__Task goal__
Only one stretch of the data below is wanted: the lines starting at the one with "With r²SCAN, we obtain for the (11-20)" and ending at the one with "With HSE06@PBE, we obtain for a", both included, given again exactly.

__Data provided__

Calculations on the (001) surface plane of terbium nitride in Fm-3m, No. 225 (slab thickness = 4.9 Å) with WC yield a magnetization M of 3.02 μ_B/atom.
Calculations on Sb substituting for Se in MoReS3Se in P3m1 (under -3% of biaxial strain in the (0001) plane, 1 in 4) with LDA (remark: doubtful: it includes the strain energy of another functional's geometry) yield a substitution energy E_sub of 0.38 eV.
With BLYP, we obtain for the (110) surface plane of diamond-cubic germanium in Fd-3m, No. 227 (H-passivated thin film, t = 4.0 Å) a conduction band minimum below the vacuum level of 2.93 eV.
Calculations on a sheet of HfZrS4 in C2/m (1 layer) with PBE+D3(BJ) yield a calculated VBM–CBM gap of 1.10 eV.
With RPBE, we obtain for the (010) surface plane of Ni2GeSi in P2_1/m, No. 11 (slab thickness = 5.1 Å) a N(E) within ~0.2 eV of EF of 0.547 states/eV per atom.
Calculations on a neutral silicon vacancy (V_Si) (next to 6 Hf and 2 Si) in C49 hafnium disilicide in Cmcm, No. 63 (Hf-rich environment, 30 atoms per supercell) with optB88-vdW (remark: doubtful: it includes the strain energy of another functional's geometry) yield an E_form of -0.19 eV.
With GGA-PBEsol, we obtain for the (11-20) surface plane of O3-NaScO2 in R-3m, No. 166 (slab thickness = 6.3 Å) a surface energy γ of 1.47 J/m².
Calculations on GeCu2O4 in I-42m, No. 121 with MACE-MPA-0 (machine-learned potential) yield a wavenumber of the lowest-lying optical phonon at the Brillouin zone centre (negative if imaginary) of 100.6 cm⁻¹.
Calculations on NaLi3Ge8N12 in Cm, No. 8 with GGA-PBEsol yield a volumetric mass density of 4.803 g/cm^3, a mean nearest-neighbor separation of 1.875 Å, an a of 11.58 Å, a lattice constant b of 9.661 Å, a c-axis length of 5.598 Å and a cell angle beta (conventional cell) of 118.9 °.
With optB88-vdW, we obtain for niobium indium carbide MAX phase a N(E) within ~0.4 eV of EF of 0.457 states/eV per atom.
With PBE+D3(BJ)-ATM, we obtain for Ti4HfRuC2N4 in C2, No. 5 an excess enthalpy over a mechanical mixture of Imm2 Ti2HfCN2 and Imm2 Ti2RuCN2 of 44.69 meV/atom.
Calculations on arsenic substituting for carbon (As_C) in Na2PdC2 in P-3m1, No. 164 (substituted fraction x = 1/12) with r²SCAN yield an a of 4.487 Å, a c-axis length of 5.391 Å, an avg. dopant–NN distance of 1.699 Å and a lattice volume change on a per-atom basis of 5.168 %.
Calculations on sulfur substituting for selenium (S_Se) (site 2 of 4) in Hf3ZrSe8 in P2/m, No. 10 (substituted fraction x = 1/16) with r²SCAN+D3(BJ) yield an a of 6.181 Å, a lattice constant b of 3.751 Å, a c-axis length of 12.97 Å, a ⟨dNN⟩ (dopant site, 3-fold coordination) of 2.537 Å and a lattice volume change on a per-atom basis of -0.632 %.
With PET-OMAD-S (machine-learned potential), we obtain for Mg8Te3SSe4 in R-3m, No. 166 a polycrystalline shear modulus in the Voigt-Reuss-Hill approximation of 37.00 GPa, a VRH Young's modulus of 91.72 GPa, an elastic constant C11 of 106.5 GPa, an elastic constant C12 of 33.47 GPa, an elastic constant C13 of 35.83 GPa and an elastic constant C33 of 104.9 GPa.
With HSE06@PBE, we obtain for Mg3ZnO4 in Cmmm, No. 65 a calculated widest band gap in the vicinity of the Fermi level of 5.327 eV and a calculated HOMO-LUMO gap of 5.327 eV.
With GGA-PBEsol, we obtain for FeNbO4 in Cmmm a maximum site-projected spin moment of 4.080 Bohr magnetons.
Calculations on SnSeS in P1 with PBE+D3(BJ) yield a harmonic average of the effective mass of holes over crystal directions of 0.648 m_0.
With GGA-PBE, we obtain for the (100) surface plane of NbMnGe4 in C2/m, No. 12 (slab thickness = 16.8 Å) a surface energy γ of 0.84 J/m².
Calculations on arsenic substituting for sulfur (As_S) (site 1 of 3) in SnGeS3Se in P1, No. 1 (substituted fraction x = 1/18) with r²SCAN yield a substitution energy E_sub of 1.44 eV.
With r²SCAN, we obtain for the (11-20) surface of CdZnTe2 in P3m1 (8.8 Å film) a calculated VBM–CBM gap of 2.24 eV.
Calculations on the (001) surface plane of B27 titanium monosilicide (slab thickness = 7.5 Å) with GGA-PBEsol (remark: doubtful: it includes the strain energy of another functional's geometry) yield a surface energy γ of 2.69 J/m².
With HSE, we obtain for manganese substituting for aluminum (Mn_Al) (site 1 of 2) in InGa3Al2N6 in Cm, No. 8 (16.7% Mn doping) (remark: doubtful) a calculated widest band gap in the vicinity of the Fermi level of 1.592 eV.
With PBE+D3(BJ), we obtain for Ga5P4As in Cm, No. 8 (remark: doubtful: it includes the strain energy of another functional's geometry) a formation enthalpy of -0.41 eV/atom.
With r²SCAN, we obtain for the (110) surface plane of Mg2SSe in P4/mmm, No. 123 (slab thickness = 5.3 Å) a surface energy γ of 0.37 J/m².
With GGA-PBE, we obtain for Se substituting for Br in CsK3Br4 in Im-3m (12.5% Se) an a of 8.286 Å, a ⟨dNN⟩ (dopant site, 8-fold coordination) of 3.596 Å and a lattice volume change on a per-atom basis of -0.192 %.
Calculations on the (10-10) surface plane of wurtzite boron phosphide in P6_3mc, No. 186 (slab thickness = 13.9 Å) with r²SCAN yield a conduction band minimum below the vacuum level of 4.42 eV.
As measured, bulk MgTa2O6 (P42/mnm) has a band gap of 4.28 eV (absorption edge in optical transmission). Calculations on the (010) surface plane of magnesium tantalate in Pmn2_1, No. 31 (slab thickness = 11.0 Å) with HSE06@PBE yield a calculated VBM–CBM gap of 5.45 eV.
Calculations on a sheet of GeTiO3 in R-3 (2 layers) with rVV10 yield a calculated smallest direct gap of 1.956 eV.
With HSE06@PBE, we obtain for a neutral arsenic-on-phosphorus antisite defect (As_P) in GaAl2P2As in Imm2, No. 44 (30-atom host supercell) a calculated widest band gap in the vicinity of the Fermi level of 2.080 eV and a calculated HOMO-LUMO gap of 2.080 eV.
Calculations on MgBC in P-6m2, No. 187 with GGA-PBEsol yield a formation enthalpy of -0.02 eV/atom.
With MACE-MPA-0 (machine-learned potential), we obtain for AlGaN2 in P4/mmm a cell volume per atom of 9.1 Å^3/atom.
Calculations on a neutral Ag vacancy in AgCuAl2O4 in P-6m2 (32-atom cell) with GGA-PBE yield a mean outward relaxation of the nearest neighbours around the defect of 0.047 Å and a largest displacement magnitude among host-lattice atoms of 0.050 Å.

---

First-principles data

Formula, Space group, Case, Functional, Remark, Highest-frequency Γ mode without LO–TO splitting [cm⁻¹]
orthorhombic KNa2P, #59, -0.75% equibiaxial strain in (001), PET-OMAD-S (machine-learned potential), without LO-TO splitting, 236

__Answer below__
With r²SCAN, we obtain for the (11-20) surface of CdZnTe2 in P3m1 (8.8 Å film) a calculated VBM–CBM gap of 2.24 eV.
Calculations on the (001) surface plane of B27 titanium monosilicide (slab thickness = 7.5 Å) with GGA-PBEsol (remark: doubtful: it includes the strain energy of another functional's geometry) yield a surface energy γ of 2.69 J/m².
With HSE, we obtain for manganese substituting for aluminum (Mn_Al) (site 1 of 2) in InGa3Al2N6 in Cm, No. 8 (16.7% Mn doping) (remark: doubtful) a calculated widest band gap in the vicinity of the Fermi level of 1.592 eV.
With PBE+D3(BJ), we obtain for Ga5P4As in Cm, No. 8 (remark: doubtful: it includes the strain energy of another functional's geometry) a formation enthalpy of -0.41 eV/atom.
With r²SCAN, we obtain for the (110) surface plane of Mg2SSe in P4/mmm, No. 123 (slab thickness = 5.3 Å) a surface energy γ of 0.37 J/m².
With GGA-PBE, we obtain for Se substituting for Br in CsK3Br4 in Im-3m (12.5% Se) an a of 8.286 Å, a ⟨dNN⟩ (dopant site, 8-fold coordination) of 3.596 Å and a lattice volume change on a per-atom basis of -0.192 %.
Calculations on the (10-10) surface plane of wurtzite boron phosphide in P6_3mc, No. 186 (slab thickness = 13.9 Å) with r²SCAN yield a conduction band minimum below the vacuum level of 4.42 eV.
As measured, bulk MgTa2O6 (P42/mnm) has a band gap of 4.28 eV (absorption edge in optical transmission). Calculations on the (010) surface plane of magnesium tantalate in Pmn2_1, No. 31 (slab thickness = 11.0 Å) with HSE06@PBE yield a calculated VBM–CBM gap of 5.45 eV.
Calculations on a sheet of GeTiO3 in R-3 (2 layers) with rVV10 yield a calculated smallest direct gap of 1.956 eV.
With HSE06@PBE, we obtain for a neutral arsenic-on-phosphorus antisite defect (As_P) in GaAl2P2As in Imm2, No. 44 (30-atom host supercell) a calculated widest band gap in the vicinity of the Fermi level of 2.080 eV and a calculated HOMO-LUMO gap of 2.080 eV.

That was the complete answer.